Investigations by The Chronicle have established that although the Ghana Police Service is staffed with qualified technicians and mechanics who man the police workshop located near the Vehicle Examination and Licensing Division (VELD) office, the Police administration continues to sub-contract vehicle maintenance works to private garages.
Some insiders described the situation as “orchestrated plan” by the authorities to milk the police whilst the trained technicians continue to draw salaries at the expense of the taxpayer.
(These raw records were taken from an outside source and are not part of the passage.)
Li 5.503 0.047 -0.183
Li 5.532 -5.59 -0.058
Zn 2.73 -2.794 -0.072
Zn 8.286 -2.753 0.001
Zn 8.315 2.72 -0.038
Li 10.966 5.471 -0.022
S 7.154 -4.388 1.141
S 3.948 -1.177 1.231
S 9.633 -6.829 1.332
S 9.563 -1.335 1.32
S 6.936 1.303 1.42
Zn 8.418 -0.023 2.814

One interstitial In atom (In7Li6S24Zn12, charge +3), loosely relaxed in r2SCAN+rVV10:
49
Lattice="2.7512 -8.2536 -5.473 2.7512 8.2536 -5.473 8.2536 -2.7512 5.473" pbc="T T T"
In 5.514 -2.744 -8.199
Zn 7.953 0.002 -8.211
S 4.126 1.338 -6.795
S 4.125 -4.144 -6.716
S 6.881 -1.298 -6.741
Zn 5.344 5.345 -5.675
Zn 5.542 -5.478 -5.469
Li 2.762 -2.717 -5.456
Li 8.265 -2.726 -5.507
Li 2.793 2.754 -5.457
Li 8.179 2.755 -5.476
Zn 5.47 0.035 -5.447
Li 2.761 8.181 -5.411
Zn 11.008 -0.023 -5.226
S 4.19 -6.888 -4.217
S 6.758 -3.991 -4.187
S 4.181 -1.376 -4.158
S 12.274 -4.096 -4.111
S 9.677 -1.457 -4.124
S 6.812 1.409 -4.15
S 4.224 4.105 -4.122
In 8.244 -8.264 -2.889
Zn 5.455 -2.677 -2.762
In 2.73 -0.014 -2.75
Zn 5.471 2.678 -2.767
Zn 11.038 2.697 -2.752
In 8.214 5.077 -2.767
In 2.779 -5.504 -2.738
In 8.285 -5.067 -2.695
Zn 11.052 -2.684 -2.702
In 8.241 -0.004 -2.733
S 9.589 -9.621 -1.392
S 6.913 -6.913 -1.384
S 4.197 -4.036 -1.353
S 6.854 -1.483 -1.341
S 1.289 -1.443 -1.346
S 9.708 1.415 -1.342
S 4.105 1.472 -1.349
S 9.757 -3.922 -1.217
S 6.766 3.924 -1.247
Li 5.477 -0.005 -0.28
Zn 8.421 2.813 -0.117
Zn 8.239 -2.693 0.034
S 7.018 -4.268 1.238
S 9.61 -6.832 1.314
S 9.561 -1.316 1.317
S 4.012 -1.467 1.386
S 6.981 1.469 1.442
Zn 8.542 0.037 2.787

One interstitial In atom (In7Li6S24Zn12, charge +1), loosely relaxed in r2SCAN+rVV10:
49
Lattice="2.7512 -8.2536 -5.473 2.7512 8.2536 -5.473 8.2536 -2.7512 5.473" pbc="T T T"
Li 5.717 -0.08 -10.687
In 5.537 -2.756 -8.178
In 5.434 2.809 -8.046
S 4.042 -4.083 -6.752
S 6.97 -1.286 -6.807
S 4.078 1.255 -6.701
Li 8.293 -2.756 -5.476
Li 8.226 2.607 -5.526
Zn 5.416 -5.388 -5.4
Li 2.719 -2.695 -5.39
Zn 5.53 -0.051 -5.439
Zn 11.07 -0.087 -5.397
Li 2.793 2.723 -5.343
S 4.275 4.249 -4.221
S 6.815 -4.051 -4.103
S 12.293 -4.133 -4.107
S 9.724 -1.461 -4.096
S 4.197 -1.389 -4.069
S 6.814 1.349 -4.082
S 4.164 -6.721 -3.994
Zn 5.591 2.914 -2.877
Zn 5.457 -8.176 -2.76
Zn 11.028 2.572 -2.754
In 8.204 -5.51 -2.69
Zn 5.441 -2.789 -2.698
Zn 11.036 -2.773 -2.686
In 2.674 0.035 -2.736
In 8.318 -0.031 -2.696
In 8.775 5.154 -2.363
S 3.927 1.864 -1.628
S 1.182 -1.445 -1.453
S 6.926 -7.097 -1.329
S 9.658 -4.07 -1.326
S 6.815 -1.476 -1.254
S 9.704 1.378 -1.25
S 6.923 3.991 -1.274
S 4.164 -4.007 -1.21
S 9.925 -9.614 -0.989
Li 5.47 0.513 -0.757
Zn 2.704 -2.591 -0.117
Zn 8.255 -2.901 0.065
Zn 8.307 2.667 0.056
S 3.559 -0.597 0.638
S 9.596 -6.894 1.34
S 7.012 -4.452 1.274
S 9.435 -1.343 1.318
In 5.792 -1.147 1.287
S 6.916 1.251 1.377
Zn 8.334 -0.057 2.919

One interstitial In atom (In7Li6S24Zn12, charge +2, atomic moments summing to 0.7 μB), loosely relaxed in r2SCAN+rVV10:
49
Lattice="2.7512 -8.2536 -5.473 2.7512 8.2536 -5.473 8.2536 -2.7512 5.473" pbc="T T T"
Li 5.601 -0.011 -10.775
In 5.535 -2.716 -8.206
In 5.468 2.76 -8.109
S 6.94 -1.273 -6.803
S 4.075 -4.068 -6.747
S 4.07 1.269 -6.744
Li 8.245 -2.726 -5.469
Zn 5.505 -0.029 -5.462
Li 8.172 2.693 -5.485
Zn 5.424 -5.394 -5.398
Li 2.727 -2.705 -5.397
Zn 10.977 -0.013 -5.389
Li 2.777 2.747 -5.421
S 4.226 4.209 -4.214
S 4.182 -6.807 -4.073
S 12.269 -4.111 -4.148
S 6.801 -4.044 -4.112
S 4.196 -1.387 -4.099
S 9.701 -1.446 -4.118
S 6.779 1.378 -4.105
Zn 5.493 2.848 -2.87
Zn 5.465 -8.178 -2.713
In 8.161 -5.497 -2.684
Zn 5.426 -2.779 -2.723
Zn 11.028 -2.747 -2.717
In 2.7 0.011 -2.746
In 8.303 0.013 -2.747
Zn 11.089 2.614 -2.731
In 8.735 4.978 -2.208
S 3.932 1.761 -1.541
S 9.692 -4.099 -1.358
S 1.228 -1.41 -1.382
S 6.846 -6.996 -1.279
S 4.146 -4.011 -1.264
S 6.842 -1.472 -1.285
S 9.678 1.431 -1.291
S 9.757 -9.536 -1.165
S 6.816 3.944 -1.237
Li 5.503 0.51 -0.598
Zn 2.716 -2.648 -0.079
Zn 8.347 -2.879 -0.013
Zn 8.279 2.648 0.078
S 3.797 -0.886 0.941
S 9.591 -6.888 1.329
S 7.01 -4.347 1.299
S 9.473 -1.332 1.308
In 6.165 -1.24 1.281
S 6.923 1.266 1.4
Zn 8.419 0.018 2.884

S in place of one Li atom (In6Li5S25Zn12, charge +3), loosely relaxed in r2SCAN+rVV10:
48
Lattice="2.7512 -8.2536 -5.473 2.7512 8.2536 -5.473 8.2536 -2.7512 5.473" pbc="T T T"
In 5.331 2.819 -8.152
In 5.673 -2.85 -8.107
Zn 8.361 -0.182 -8.108
S 4.059 -4.177 -6.831
S 4.087 1.266 -6.768
S 6.915 -1.288 -6.732
Zn 5.521 -5.465 -5.63
Zn 10.874 0.131 -5.451
Li 8.226 2.771 -5.454
Li 8.202 -2.806 -5.407
Zn 5.495 -0.001 -5.397
Zn 5.617 5.369 -5.35
S 2.813 8.168 -5.423
S 4.084 -7.093 -4.209
S 12.507 -4.007 -4.212
S 9.68 -1.39 -4.192
S 6.674 -4.161 -4.149
S 4.174 -1.427 -4.133
S 6.806 1.411 -4.135
S 4.225 4.015 -4.136
In 8.239 -5.488 -2.789
In 2.812 0.069 -2.77
Zn 10.905 2.72 -2.776
Zn 5.491 -2.734 -2.736
Zn 10.873 -2.563 -2.663
In 8.217 -0.024 -2.729
Zn 5.55 2.718 -2.706
S 9.519 -9.318 -1.404
S 6.764 -6.895 -1.394
S 4.143 -4.077 -1.38
S 9.682 -4.051 -1.396
S 6.841 -1.493 -1.323
S 4.196 1.436 -1.291
S 9.7 1.414 -1.332
S 6.839 4.106 -1.333
S 1.422 -1.542 -1.238
Zn 8.226 2.718 -0.196
Li 11 -5.458 -0.03
Zn 8.274 -2.778 -0.036
Li 5.595 0.015 0.015
Li 10.977 -0.04 0.037
S 9.528 -6.777 1.297
S 6.966 -4.142 1.329
S 9.521 -1.374 1.345
S 4.078 -1.329 1.288
S 7.041 1.447 1.293
In 5.513 -2.737 2.716
Zn 8.278 0.049 2.661

S in place of one Li atom (In6Li5S25Zn12, charge -1), relaxed in r2SCAN+rVV10:
48
Lattice="2.7512 -8.2536 -5.473 2.7512 8.2536 -5.473 8.2536 -2.7512 5.473" pbc="T T T"
S 5.874 0.789 -9.707
In 5.458 -2.655 -8.334
In 5.249 2.605 -8.165
S 4.126 -4.212 -6.891
S 6.908 -1.27 -6.868
S 3.893 1.227 -6.625
Zn 5.741 -5.356 -5.719
Li 8.328 -2.673 -5.561
Li 2.762 -2.842 -5.485
Zn 5.468 -0.045 -5.493
S 12.124 -4.122 -4.193
S 6.948 -3.994 -4.196
S 4.189 -1.474 -4.168
S 6.811 1.369 -4.226
S 4.153 4.112 -4.217
S 9.734 -1.414 -4.128
S 4.945 -6.485 -3.903
Zn 5.505 2.757 -2.89
In 8.242 -5.542 -2.757
Zn 5.455 -2.862 -2.786
In 2.683 -0.071 -2.773
In 8.221 -0.038 -2.763
Zn 5.705 -8.331 -2.7
Zn 10.94 -2.821 -2.692
Zn 10.973 2.789 -2.715
S 4.217 1.418 -1.502
S 9.638 -9.619 -1.373
S 4.057 -4.137 -1.403
S 6.796 -1.518 -1.378
S 9.592 1.454 -1.35
S 6.785 4.029 -1.419
S 9.62 -4.121 -1.292
S 1.254 -1.399 -1.306
S 6.947 -7.005 -1.246
Li 5.475 -5.537 -0.094
Zn 2.681 -2.765 -0.126
Li 5.451 -0.037 -0.069
Zn 8.363 -8.311 0.025
Zn 8.193 -2.797 -0.02
Zn 8.135 2.722 -0.039
Li 10.866 0.024 0.056
S 4.029 -1.413 1.239
S 6.902 -4.219 1.282
S 9.47 -1.39 1.314
S 6.892 1.272 1.293
S 9.519 -6.815 1.366
In 5.5 -2.763 2.687
Zn 8.189 -0.054 2.741

S in place of one Li atom (In6Li5S25Zn12, charge -3), loosely relaxed in r2SCAN+rVV10:
48
Lattice="2.7512 -8.2536 -5.473 2.7512 8.2536 -5.473 8.2536 -2.7512 5.473" pbc="T T T"
In 5.405 -2.728 -8.34
In 5.511 2.566 -8.237
S 4.068 -4.231 -6.865
S 6.811 -1.237 -6.948
S 3.936 1.244 -6.696
Li 8.438 -2.477 -5.725
Zn 5.726 -5.198 -5.562
Zn 5.402 -0.057 -5.499
Zn 11.34 -0.231 -5.291
S 3.099 -7.224 -4.45
S 6.99 -3.57 -4.36
S 12.129 -4.201 -4.233
S 6.776 1.332 -4.222
S 4.133 4.066 -4.235
S 9.81 -1.498 -4.054
S 4.086 -1.419 -4.141
S 5.658 -6.236 -3.562
Zn 5.471 2.719 -2.869
In 7.904 -5.589 -2.798
Zn 5.474 -2.782 -2.825
In 8.245 -0.093 -2.809
Zn 5.648 -8.299 -2.677
Zn 10.981 -2.931 -2.663
In 2.604 -0.021 -2.715
Zn 10.948 2.77 -2.746
S 4.123 1.482 -1.453
S 6.785 4.012 -1.451
S 9.687 -9.782 -1.406
S 9.51 -4.195 -1.364
S 4.133 -4.092 -1.364
S 9.552 1.444 -1.378
S 6.77 -1.453 -1.342
S 1.2 -1.427 -1.295
S 7.04 -7.316 -0.995
Li 5.536 -5.689 -0.165
Zn 2.658 -2.787 -0.148
Zn 8.187 -2.821 -0.062
Li 10.927 -5.577 -0.018
Li 5.372 0.016 -0.021
Li 10.864 -0.01 -0.018
Zn 8.076 2.662 -0.006
S 6.881 -4.26 1.224
S 3.947 -1.426 1.231
S 9.437 -1.378 1.289
S 6.819 1.281 1.351
S 9.57 -6.812 1.46
In 5.477 -2.768 2.605
Zn 8.114 -0.07 2.751

S in place of one Zn atom (In6Li6S25Zn11, charge +4), loosely relaxed in r2SCAN+rVV10:
48
Lattice="2.7512 -8.2536 -5.473 2.7512 8.2536 -5.473 8.2536 -2.7512 5.473" pbc="T T T"
In 5.293 -2.869 -8.281
S 4.072 -4.271 -6.753
S 6.747 -1.153 -6.663
S 4.28 1.126 -6.678
Zn 5.526 -5.538 -5.461
S 5.505 -0.01 -5.473
Li 8.35 -2.81 -5.392
S 4.365 -1.229 -4.294
S 6.639 1.242 -4.292
S 4.216 -6.966 -4.157
S 6.841 -4.137 -4.163
S 12.298 -4.1 -4.208
S 4.182 4.171 -4.159
S 9.807 -1.422 -4.122
Zn 5.662 -8.061 -2.772
In 2.932 -5.391 -2.844
Zn 10.868 -2.994 -2.833
In 8.284 -5.548 -2.707
In 2.601 0.199 -2.681
Zn 5.74 -2.906 -2.632
In 8.361 -0.156 -2.642
Zn 5.292 2.917 -2.619
S 1.367 -1.461 -1.42
S 9.64 1.484 -1.39
S 6.844 4.011 -1.372
S 9.703 -9.578 -1.324
S 9.638 -4.056 -1.272
S 4.16 -3.945 -1.332
S 6.805 -1.427 -1.292
S 4.186 1.425 -1.315
S 6.875 -6.944 -1.233
Li 10.961 -5.557 -0.058
Li 5.501 -5.438 -0.091
Zn 8.345 -8.276 -0.022
Zn 8.207 -2.763 0.027
Zn 2.737 -2.645 0.001
Li 0.026 -0.037 -0.049
Li 10.971 0.082 0.02
Zn 8.202 2.703 -0.019
Li 5.456 -0.023 0.084
S 9.512 -1.282 1.25
S 6.91 -4.176 1.3
S 6.946 1.325 1.329
S 9.561 -6.867 1.368
S 3.987 -1.348 1.425
Zn 8.227 -5.475 2.68
In 5.532 -2.75 2.749
Zn 8.206 -0.009 2.729

S in place of one Zn atom (In6Li6S25Zn11, charge +2), loosely relaxed in r2SCAN+rVV10:
48
Lattice="2.7512 -8.2536 -5.473 2.7512 8.2536 -5.473 8.2536 -2.7512 5.473" pbc="T T T"
In 5.43 -2.662 -8.221
S 4.103 -4.205 -6.816
S 6.912 -1.263 -6.821
S 4.097 1.301 -6.823
Li 2.762 -2.77 -5.462
Li 8.182 -2.749 -5.497
Zn 5.444 -0.032 -5.533
Zn 10.982 0.01 -5.461
Zn 5.457 -5.358 -5.382
S 4.048 4.271 -4.283
S 4.235 -6.905 -4.197
S 12.226 -4.049 -4.196
S 9.7 -1.459 -4.19
S 6.844 -4.078 -4.105
S 4.255 -1.43 -4.145
S 6.839 1.33 -4.057
In 2.736 -0.024 -2.861
In 2.761 -5.5 -2.766
Zn 5.501 -8.21 -2.743
In 8.255 -5.501 -2.652
Zn 5.52 -2.77 -2.7
Zn 10.975 -2.753 -2.725
S 5.55 2.671 -2.696
In 8.362 -0.129 -2.639
S 1.367 -1.381 -1.362
S 6.795 3.834 -1.397
S 9.607 -9.581 -1.313
S 6.804 -6.958 -1.291
S 4.147 -4.043 -1.329
S 9.689 -4.041 -1.287
S 6.847 -1.482 -1.286
S 4.284 1.516 -1.341
S 9.689 1.47 -1.346
Zn 2.748 -2.705 -0.064
Li 5.493 -5.46 -0.012
Zn 8.271 -2.769 0.026
Li 10.997 -0.009 -0.038
Li 5.572 -0.051 0.067
Zn 8.333 2.577 0.133
S 9.544 -6.85 1.317
S 6.964 -4.192 1.325
S 4.012 -1.325 1.315
S 9.544 -1.303 1.32
S 6.931 1.309 1.401
In 5.543 -2.702 2.618
Zn 8.304 -5.488 2.733
Zn 8.244 -0.038 2.789
Li 8.245 -2.744 5.457

S in place of one Zn atom (In6Li6S25Zn11, charge +3, atomic moments summing to 0.7 μB), loosely relaxed in r2SCAN+rVV10:
48
Lattice="2.7512 -8.2536 -5.473 2.7512 8.2536 -5.473 8.2536 -2.7512 5.473" pbc="T T T"
In 5.362 -2.846 -8.273
S 4.079 -4.253 -6.771
S 6.844 -1.262 -6.761
S 4.147 1.216 -6.781
Zn 5.514 -5.522 -5.458
S 5.506 -0.003 -5.463
Li 8.323 -2.793 -5.418
S 4.209 -6.948 -4.157
S 6.829 -4.121 -4.159
S 12.3 -4.099 -4.192
S 4.32 -1.294 -4.22
S 6.725 1.343 -4.157
S 4.203 4.135 -4.166
S 9.779 -1.411 -4.125
In 2.856 -5.437 -2.815
Zn 10.921 -2.916 -2.797
Zn 5.584 -8.133 -2.748
In 8.273 -5.541 -2.722
Zn 5.674 -2.856 -2.669
In 2.645 0.15 -2.684
Zn 5.372 2.847 -2.671
In 8.336 -0.108 -2.648
S 1.361 -1.462 -1.392
S 9.657 1.481 -1.359
S 6.85 4.016 -1.365
S 9.688 -9.565 -1.323
S 6.854 -6.951 -1.268
S 9.645 -4.057 -1.293
S 4.152 -3.973 -1.346
S 6.815 -1.441 -1.293
S 4.18 1.443 -1.31
Li 5.491 -5.459 -0.068
Zn 8.313 -8.261 -0.02
Li 10.983 -5.535 -0.049
Zn 8.22 -2.772 0.02
Zn 2.747 -2.678 -0.001
Li 0.018 -0.024 -0.038
Li 10.978 0.048 0.019
Zn 8.217 2.718 -0.007
Li 5.467 -0.015 0.06
S 9.556 -6.849 1.348
S 6.918 -4.18 1.307
S 9.521 -1.309 1.275
S 6.952 1.324 1.327
S 3.998 -1.346 1.401
Zn 8.233 -5.482 2.697
In 5.528 -2.748 2.745
Zn 8.221 -0.009 2.733

S in place of one In atom (In5Li6S25Zn12, charge +3), relaxed in r2SCAN+rVV10:
48
Lattice="2.7512 -8.2536 -5.473 2.7512 8.2536 -5.473 8.2536 -2.7512 5.473" pbc="T T T"
In 5.442 -2.76 -8.2
Zn 8.458 -0.184 -7.998
S 4.366 1.504 -7.052
S 4.004 -4.196 -6.817
S 6.897 -1.315 -6.793
Zn 5.505 -5.321 -5.54
Li 8.257 -2.771 -5.478
Li 2.781 -2.742 -5.452
Zn 11.025 -0.212 -5.547
Li 8.234 2.663 -5.507
Li 2.777 2.787 -5.499
Zn 5.668 0.018 -5.407
Zn 5.292 5.538 -5.355
S 12.328 -4.084 -4.186
S 4.187 -1.312 -4.218
S 6.819 -4.109 -4.123
S 9.663 -1.387 -4.138
S 6.781 1.474 -4.075
S 4.158 4.045 -4.083
S 4.028 -6.636 -3.863
Zn 10.91 -2.841 -2.909
Zn 5.579 -2.624 -2.932
In 2.738 0.069 -2.752
In 8.272 5.425 -2.781
S 2.769 -5.493 -2.735
In 8.337 -5.508 -2.744
In 8.201 0.004 -2.692
Zn 5.458 2.761 -2.626
Zn 10.863 2.878 -2.576
S 3.881 -4.219 -1.564
S 9.714 -9.604 -1.412
S 6.963 -6.97 -1.27
S 9.729 -4.017 -1.321
S 6.766 -1.504 -1.322
S 1.345 -1.414 -1.331
S 9.657 1.431 -1.307
S 6.856 4.056 -1.315
S 4.077 1.467 -1.238
Li 10.992 -10.966 0.011
Zn 8.259 -2.752 -0.031
Li 5.473 0.003 -0.001
Zn 8.248 2.751 -0.004
S 9.569 -1.334 1.247
S 6.984 -4.232 1.25
S 4.03 -1.386 1.292
S 6.958 1.33 1.284
S 9.762 -7.133 1.572
Zn 8.26 -0.011 2.647

S in place of one In atom (In5Li6S25Zn12, charge +1), loosely relaxed in r2SCAN+rVV10:
48
Lattice="2.7512 -8.2536 -5.473 2.7512 8.2536 -5.473 8.2536 -2.7512 5.473" pbc="T T T"
In 5.49 -2.764 -8.201
Zn 8.315 -0.044 -8.149
S 4.21 1.358 -6.907
S 4.073 -4.216 -6.795
S 6.919 -1.308 -6.795
Zn 5.496 -5.462 -5.465
Li 2.761 -2.763 -5.456
Li 8.261 -2.762 -5.472
Zn 5.57 0.018 -5.466
Zn 11.023 -0.049 -5.47
Li 8.226 2.728 -5.506
Li 2.769 2.76 -5.507
Zn 5.42 5.496 -5.463
Li 2.748 -8.226 -5.449
S 12.314 -4.1 -4.155
S 4.198 -1.36 -4.184
S 6.807 -4.096 -4.134
S 9.698 -1.405 -4.137
S 6.791 1.431 -4.119
S 4.189 4.068 -4.132
S 4.207 -6.866 -4.029
S 2.757 -5.508 -2.754
Zn 11.005 -2.763 -2.792
Zn 5.495 -2.727 -2.812
In 8.293 -5.493 -2.73
In 2.739 0.025 -2.742
In 8.225 -0.013 -2.719
Zn 5.482 2.754 -2.699
Zn 10.96 2.768 -2.695
In 8.26 5.482 -2.744
S 4.046 -4.089 -1.435
S 9.678 -9.553 -1.347
S 6.889 -6.959 -1.306
S 9.706 -4.02 -1.317
S 6.797 -1.494 -1.329
S 1.326 -1.436 -1.333
S 9.646 1.444 -1.322
S 4.129 1.461 -1.296
S 6.846 4.045 -1.325
Zn 8.253 -2.752 -0.007
Li 5.488 -0.003 0.002
Zn 8.248 2.752 -0.001
S 6.956 -4.186 1.296
S 4.032 -1.374 1.304
S 9.554 -1.332 1.294
S 6.956 1.339 1.316
S 9.571 -6.89 1.413
Zn 8.257 0.001 2.71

The Chronicle's credible sources said the service mechanics and technicians at the police workshop are very competent and hard working and none of the works contracted to the private garages is beyond their capabilities.
However, the sources said the authorities intentionally recommend the use of private garages “probably to fatten their pockets through unscrupulous means.” The sources said the practice has rendered the workshop personnel idle most of the time. “The only thing you can see them doing all day is malingering and gossiping and then they go for their salaries at the end of the month.”
Funds for the maintenance and repair of broken-down police vehicles are allotted to the heads at the police headquarters, according to the paper's investigations which also established that about ¢100 million was recently released to the police administration for servicing, repairs and maintenance works.
However, the police workshop always has to go on its knees before funds are released, normally in bits and pieces. But Deputy Superintendent of Police, David Eklu, who is the director of Police Public Relations, refuted the allegations, saying it is a wrong perception by the public and “the so-called insiders within the police administration.” He told The Chronicle that the broken down vehicles are sent to private garages because of the non-availability of funds immediately for such repairs and for the purchase needed spare parts. “The private garages repair the vehicles for us on credit for our work to go on effectively until funds are made available for payment,” he said.
Another reason for sending the vehicles to private garages, he said, is that the service mechanics specialize in only Nissan Patrol and Land Rovers, but now the police have vehicles of different makes like Toyota and Peugeot.